Once the screens and the glass sliding doors have been opened the house begins to engage more noticeably with the landscape. Entry is into a casual open-plan room, containing the kitchen, dining and living spaces, although entering this house is not the usual ingress experience due to those screens on the front façade. 

It is not until you open these screens that the interior space and its connection with the landscape can be fully appreciated. As with travel luggage, the house essentially requires unpacking before you can get comfortable. However, once all of the screens are pulled back, this area is, because of the faceted form, where most of the spatial excitement is experienced.

Looking into the open plan living space from the private balcony on the north side.  Image:  Patrick Reynolds

The angular roofscape and twisted plan aid in distinguishing between the uses of the spaces; the roof soars upwards in a gesture that makes you look out towards the sea, and in areas where intimate and workable spaces are required, the roof descends.

Many of the finishing elements within the faceted and dramatic space have been added through spherical, circular and curved details, “in order not to compete with the angular geometry”, Gribben explains. Circular skylights in the roof bring natural light into the reasonably deep plan; low-hanging spherical light bulbs give a sense of the increase in ceiling height; curved lips on the stair treads and a circular stair railing accentuate the strength of the main form’s facets.

The conceptual form, besides being a response to the clients’ desire for comfortable, multi-generational habitation, has meant that two staircases at either end of the open plan space are used to access two separate first-storey spaces. The first staircase, which peels away from eastern wall and runs alongside the living space, leads up to the main the bedroom and projects out towards the beach, offering views of Lion Rock.

At the back end of the open plan space, at ground level, is a bunk-room; running alongside this is another set of stairs leading to a bathroom on the first level, and then to a bedroom on the second level. Having to work a little harder to get to this bedroom, I expected a grand outlook, but the views I did experience were mostly of the first bedroom’s roof. As Gribben explains, “it was decided to use the house as a way to create privacy”.

Looking to the entrance and living areas through the pohutukawa; on the north-facing private terrace, looking into the kitchen. Image:  Patrick Reynolds

The architect believes that the architectural language is sufficiently strong that it justifies the obstruction of views of the coast, surely one of this site’s best assets.
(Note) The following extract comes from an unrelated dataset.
Calculated results with some random noise added

approximate r2SCAN meta-GGA predicts that migration of the Cr interstitial in β-Si₃N₄ (charge state +2, unpaired electrons: 4) has an energy barrier for migration along [0 0 1] of 0.76 eV.
approximate r2SCAN meta-GGA predicts that migration of the Na interstitial in ordered zinc blende SiGe (charge state +1) has a migration barrier in all three dimensions of 0.93 eV.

On some level, the pointed inorganic shape does work to create a relationship with Lion Rock.

Although the complex geometry of the form creates stimulating moments of space, it is not without its hindrances. At times it seems that the faceted, twisted concept has forced unwieldy design decisions. “The geometry is defined by non-negotiables, that is, the position of the trees,” Gribben says. “It was the architecture that was forced to adapt.”

The architect acknowledges the difficulties associated with this fractal form: “Due to the complex geometry, we discovered that when a minor adjustment is made in one area for a specific purpose, unintended effects occur throughout”. 

This house is quite different to most of the houses I have visited. The interior spaces shaped by a highly conceptual faceted and twisted form certainly diverge from the familiar rectangular box. The house offers spatial excitement and interesting architectural moments, even if, at times, the execution of the concept seemed to fray at the edges.

While the architect cited extensive consideration of the site and the creation of privacy as the main drivers for this house, to me the building reads at least as strongly as a piece of architecture created out of the pursuit of  of an idea which he was strongly committed to explore.